Work request 1
Using "On Culture 2", explain in one or two sentences what it means that the relation between Power Distance and Individualism is negative.
Work request 2
Does "On Culture 2" agree with each statement below? Reply yes or no to each and quote the words that decide it.
(a) Hofstede's framework has five cultural dimensions.
(b) A Pearson Correlation analysis is enough to answer the first question with ease.
(c) The relation between Power Distance and Individualism will be new to most people.
Work request 3
Answer these from "On Culture 2", keeping the same letters.
(a) What does the author want to follow up on?
(b) In what are the results of the analysis plotted?
(c) Where are readers asked to share what they think?

Text section
On Culture 2

I want to follow up on my previous post on culture and elaborate on the topic through some further analysis.
So, there are two questions that come naturally after plotting the 6 cultural dimensions of Hofstede's framework:

1. Do some dimensions correlate with each other. In other words, do countries that score high one one dimension also score high on another.
2. Given these dimensions, which countries are more similar to one another.

Correlation Analysis

The first question can easily be answered with a simple Pearson Correlation analysis. I plot the results in the correlation matrix below.

Obviously, the strongest correlation is between Power Distance and Individualism. In this case the relation is negative, meaning that the higher a society scores on the Power Distance index, the lower it will score on the Individualism index (i.e. it will be a more collective society) and vice versa. Although this isn't exactly news to most people, it does leave several questions open: "Why do more collective societies do not question power legitimacy as much as individualistic societies?", "Is it the case that power left unchallenged would result in collectivism, or is it that collective societal structures would require a strong unquestioned power". Let me know what do you think in the comments below.

Recorded data
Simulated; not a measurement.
{"formula": "CaZnTi2O6", "space_group": "C2/c", "property": "infrared spectrum", "method": {"name": "r²SCAN, from the harmonic vibrations at Γ and the Born charges", "program": "dft", "known_error": "In our tests of r²SCAN on 200 measured infrared and Raman lines of 41 crystals, half of the frequencies were within 1.6% and nine in ten within 7%, soft ones worst, but no intensity was compared with a measurement."}, "notes": ["By symmetry, the optical modes are 14Ag + 16Bg, seen in Raman spectra alone; and 13Au + 14Bu, seen in infrared spectra alone.", "Only a few kinds of bond are examined in naming a mode's motion, so it may also stretch others.", "The lines are at their harmonic, transverse frequencies. Stability away from Γ wasn't calculated. Intensities are areas, averaged over directions and for a mole of the formula as it's written. A relative one has the largest as 100, and is null where symmetry forbids the line. Brackets give the direction of the field that is absorbed. Only the main shares of the kinetic energy are given.", "The remaining notes are on the crystal's structure and ground state.", "In a wide-gap oxide of Ti, V, Nb, Ta, Mo or W, the gap in r²SCAN is typically 0 to 15% below the measured edge of absorption, by our tests."], "caution": "Some of these results are doubtful; see the notes after them.", "values": {"infrared_active_lines": 27, "strongest_line_cm-1": 597, "its_intensity_km_per_mol": 2688, "total_intensity_km_per_mol": 10301, "highest_polar_longitudinal_frequency_cm-1": 891, "lines": [{"frequency_cm-1": 59, "symmetry": "Bg", "relative_intensity": null, "raman_active": true, "kinetic_energy": "Ca 37%, O 34%, Zn 22%"}, {"frequency_cm-1": 100, "symmetry": "Bu (⊥ b)", "relative_intensity": 4, "raman_active": false, "kinetic_energy": "O 43%, Ca 34%, Zn 15%"}, {"frequency_cm-1": 110, "symmetry": "Bg", "relative_intensity": null, "raman_active": true, "kinetic_energy": "Zn 59%, Ca 23%"}, {"frequency_cm-1": 112, "symmetry": "Bu (⊥ b)", "relative_intensity": 0, "raman_active": false, "kinetic_energy": "O 37%, Ca 25%, Zn 22%"}, {"frequency_cm-1": 119, "symmetry": "Ag", "relative_intensity": null, "raman_active": true, "kinetic_energy": "Zn 77%"}, {"frequency_cm-1": 131, "symmetry": "Bg", "relative_intensity": null, "raman_active": true, "kinetic_energy": "Zn 54%, O 24%, Ca 21%"}, {"frequency_cm-1": 139, "symmetry": "Au (∥ b)", "relative_intensity": 1, "raman_active": false, "kinetic_energy": "O 56%, Ti 20%, Zn 17%"}, {"frequency_cm-1": 148, "symmetry": "Bg", "relative_intensity": null, "raman_active": true, "kinetic_energy": "O 53%, Ti 35%"}, {"frequency_cm-1": 169, "symmetry": "Au (∥ b)", "relative_intensity": 0, "raman_active": false, "kinetic_energy": "Zn 43%, Ca 21%, Ti 18%"}, {"frequency_cm-1": 169, "symmetry": "Ag", "relative_intensity": null, "raman_active": true, "kinetic_energy": "Ca 41%, Ti 37%, O 22%"}, {"frequency_cm-1": 172, "symmetry": "Bu (⊥ b)", "relative_intensity": 22, "raman_active": false, "kinetic_energy": "O 38%, Zn 37%, Ca 15%"}, {"frequency_cm-1": 188, "symmetry": "Bu (⊥ b)", "relative_intensity": 2, "raman_active": false, "kinetic_energy": "Ti 40%, O 32%, Zn 27%"}, {"frequency_cm-1": 209, "symmetry": "Ag", "relative_intensity": null, "raman_active": true, "kinetic_energy": "Ti 67%, O 31%"}, {"frequency_cm-1": 210, "symmetry": "Bg", "relative_intensity": null, "raman_active": true, "kinetic_energy": "O 52%, Ti 42%"}, {"frequency_cm-1": 219, "symmetry": "Bu (⊥ b)", "relative_intensity": 3, "raman_active": false, "kinetic_energy": "Ca 60%, O 18%, Zn 17%"}, {"frequency_cm-1": 227, "symmetry": "Bg", "relative_intensity": null, "raman_active": true, "kinetic_energy": "O 46%, Ti 30%, Ca 20%"}, {"frequency_cm-1": 237, "symmetry": "Bg", "relative_intensity": null, "raman_active": true, "kinetic_energy": "O 61%, Ca 30%"}, {"frequency_cm-1": 240, "symmetry": "Ag", "relative_intensity": null, "raman_active": true, "kinetic_energy": "O 55%, Ti 32%"}, {"frequency_cm-1": 246, "symmetry": "Au (∥ b)", "relative_intensity": 11, "raman_active": false, "kinetic_energy": "O 45%, Ca 36%, Ti 16%"}, {"frequency_cm-1": 255, "symmetry": "Ag", "relative_intensity": null, "raman_active": true, "kinetic_energy": "O 72%, Ca 20%"}, {"frequency_cm-1": 264, "symmetry": "Au (∥ b)", "relative_intensity": 0, "raman_active": false, "kinetic_energy": "O 56%, Ti 40%"}, {"frequency_cm-1": 271, "symmetry": "Bu (⊥ b)", "relative_intensity": 3, "raman_active": false, "kinetic_energy": "O 83%"}, {"frequency_cm-1": 275, "symmetry": "Ag", "relative_intensity": null, "raman_active": true, "kinetic_energy": "O 42%, Ca 32%, Ti 24%"}, {"frequency_cm-1": 275, "symmetry": "Au (∥ b)", "relative_intensity": 1, "raman_active": false, "kinetic_energy": "O 70%, Ca 18%"}, {"frequency_cm-1": 284, "symmetry": "Bg", "relative_intensity": null, "raman_active": true, "kinetic_energy": "Ca 52%, O 35%"}, {"frequency_cm-1": 306, "symmetry": "Bu (⊥ b)", "relative_intensity": 5, "raman_active": false, "kinetic_energy": "O 61%, Ti 21%, Ca 17%"}, {"frequency_cm-1": 314, "symmetry": "Bg", "relative_intensity": null, "raman_active": true, "kinetic_energy": "O 56%, Ti 26%, Zn 16%"}, {"frequency_cm-1": 319, "symmetry": "Bu (⊥ b)", "relative_intensity": 12, "raman_active": false, "kinetic_energy": "O 83%"}, {"frequency_cm-1": 326, "symmetry": "Ag", "relative_intensity": null, "raman_active": true, "kinetic_energy": "O 91%"}, {"frequency_cm-1": 344, "symmetry": "Au (∥ b)", "relative_intensity": 5, "raman_active": false, "kinetic_energy": "O 76%, Ti 16%"}, {"frequency_cm-1": 355, "symmetry": "Ag", "relative_intensity": null, "raman_active": true, "kinetic_energy": "O 88%"}, {"frequency_cm-1": 374, "symmetry": "Bg", "relative_intensity": null, "raman_active": true, "kinetic_energy": "O 86%"}, {"frequency_cm-1": 381, "symmetry": "Bu (⊥ b)", "relative_intensity": 5, "raman_active": false, "kinetic_energy": "O 80%"}, {"frequency_cm-1": 392, "symmetry": "Au (∥ b)", "relative_intensity": 1, "raman_active": false, "kinetic_energy": "O 89%"}, {"frequency_cm-1": 397, "symmetry": "Bg", "relative_intensity": null, "raman_active": true, "kinetic_energy": "O 93%"}, {"frequency_cm-1": 407, "symmetry": "Au (∥ b)", "relative_intensity": 12, "raman_active": false, "kinetic_energy": "O 80%, Ti 19%"}, {"frequency_cm-1": 423, "symmetry": "Ag", "relative_intensity": null, "raman_active": true, "kinetic_energy": "O 75%, Ti 20%"}, {"frequency_cm-1": 428, "symmetry": "Au (∥ b)", "relative_intensity": 0, "raman_active": false, "kinetic_energy": "O 91%"}, {"frequency_cm-1": 431, "symmetry": "Bu (⊥ b)", "relative_intensity": 10, "raman_active": false, "kinetic_energy": "O 77%"}, {"frequency_cm-1": 434, "symmetry": "Ag", "relative_intensity": null, "raman_active": true, "kinetic_energy": "O 90%"}, {"frequency_cm-1": 447, "symmetry": "Bg", "relative_intensity": null, "raman_active": true, "kinetic_energy": "O 62%, Ti 20%, Zn 18%"}, {"frequency_cm-1": 455, "symmetry": "Bu (⊥ b)", "relative_intensity": 18, "raman_active": false, "kinetic_energy": "O 48%, Ti 37%"}, {"frequency_cm-1": 496, "symmetry": "Ag", "relative_intensity": null, "raman_active": true, "kinetic_energy": "O 82%, Ti 18%"}, {"frequency_cm-1": 528, "symmetry": "Au (∥ b)", "relative_intensity": 1, "raman_active": false, "kinetic_energy": "Ti 65%, O 35%", "motion": "stretches Ti–O"}, {"frequency_cm-1": 539, "symmetry": "Bg", "relative_intensity": null, "raman_active": true, "kinetic_energy": "Ti 57%, O 41%", "motion": "stretches Ti–O"}, {"frequency_cm-1": 597, "symmetry": "Bu (⊥ b)", "relative_intensity": 100, "raman_active": false, "kinetic_energy": "O 75%, Ti 25%", "motion": "stretches Ti–O"}, {"frequency_cm-1": 632, "symmetry": "Bu (⊥ b)", "relative_intensity": 82, "raman_active": false, "kinetic_energy": "O 74%, Ti 25%", "motion": "stretches Ti–O"}, {"frequency_cm-1": 642, "symmetry": "Bg", "relative_intensity": null, "raman_active": true, "kinetic_energy": "O 74%, Ti 26%", "motion": "stretches Ti–O"}, {"frequency_cm-1": 643, "symmetry": "Au (∥ b)", "relative_intensity": 42, "raman_active": false, "kinetic_energy": "O 78%, Ti 22%", "motion": "stretches Ti–O"}, {"frequency_cm-1": 670, "symmetry": "Ag", "relative_intensity": null, "raman_active": true, "kinetic_energy": "O 83%, Ti 16%", "motion": "stretches Ti–O"}, {"frequency_cm-1": 683, "symmetry": "Ag", "relative_intensity": null, "raman_active": true, "kinetic_energy": "O 75%, Ti 25%", "motion": "stretches Ti–O"}, {"frequency_cm-1": 736, "symmetry": "Bg", "relative_intensity": null, "raman_active": true, "kinetic_energy": "O 74%, Ti 26%", "motion": "stretches Ti–O"}, {"frequency_cm-1": 792, "symmetry": "Au (∥ b)", "relative_intensity": 34, "raman_active": false, "kinetic_energy": "O 76%, Ti 23%", "motion": "stretches Ti–O"}, {"frequency_cm-1": 793, "symmetry": "Bu (⊥ b)", "relative_intensity": 7, "raman_active": false, "kinetic_energy": "O 85%", "motion": "stretches Ti–O"}, {"frequency_cm-1": 825, "symmetry": "Bg", "relative_intensity": null, "raman_active": true, "kinetic_energy": "O 99%", "motion": "stretches Ti–O"}, {"frequency_cm-1": 828, "symmetry": "Au (∥ b)", "relative_intensity": 0, "raman_active": false, "kinetic_energy": "O 98%", "motion": "stretches Ti–O"}, {"frequency_cm-1": 845, "symmetry": "Ag", "relative_intensity": null, "raman_active": true, "kinetic_energy": "O 84%, Ti 16%", "motion": "stretches Ti–O"}]}, "structure": {"cell": {"a": 9.318, "b": 10.58, "c": 6.095, "beta": 114.59}, "sites": [["Ca", "4e", 0, 0.1013, 0.25], ["Zn", "4e", 0, 0.7995, 0.25], ["Ti", "8f", 0.1505, 0.4185, 0.1846], ["O", "8f", 0.1033, 0.2602, 0.0761], ["O", "8f", 0.1161, 0.4509, 0.4613], ["O", "8f", 0.1348, 0.0752, 0.6763]], "relaxed_in": "r²SCAN", "starting_structure": "a calculated one from the Alexandria database"}, "ground_state": {"method": "r²SCAN", "program": "dft", "energy_above_hull_meV_per_atom": 58, "magnetic_order": "none"}, "notes_on_the_results": {"notes": ["The second strongest line, at 632 cm⁻¹, is 82% as strong as the strongest, so a small error could make them change places.", "The Born charges, as means over directions and each element's atoms, are 2.66 for Ca, 2.24 for Zn, 4.27 for Ti and −2.24 for O. A line's dipole needn't follow from the mean Born charges, since their principal values run from −4.53 to −0.80 for O."]}, "run_times": {"this_property": ["r²SCAN DFPT Γ-point phonons, permittivity and Born charges with their ground state (20 atoms, 36 k-points, further k-points of its own for the field's response): 68 s on 16 vCPUs (Intel Xeon)."]}}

Task solution 1
The higher a society scores on the Power Distance index, the lower it will score on the Individualism index, so it will be a more collective society. The same holds the other way around.

Task solution 2
(a) No: "the 6 cultural dimensions of Hofstede's framework"
(b) Yes: "The first question can easily be answered with a simple Pearson Correlation analysis."
(c) No: "this isn't exactly news to most people"

Task solution 3
(a) The author's previous post on culture.
(b) In the correlation matrix.
(c) In the comments below the post.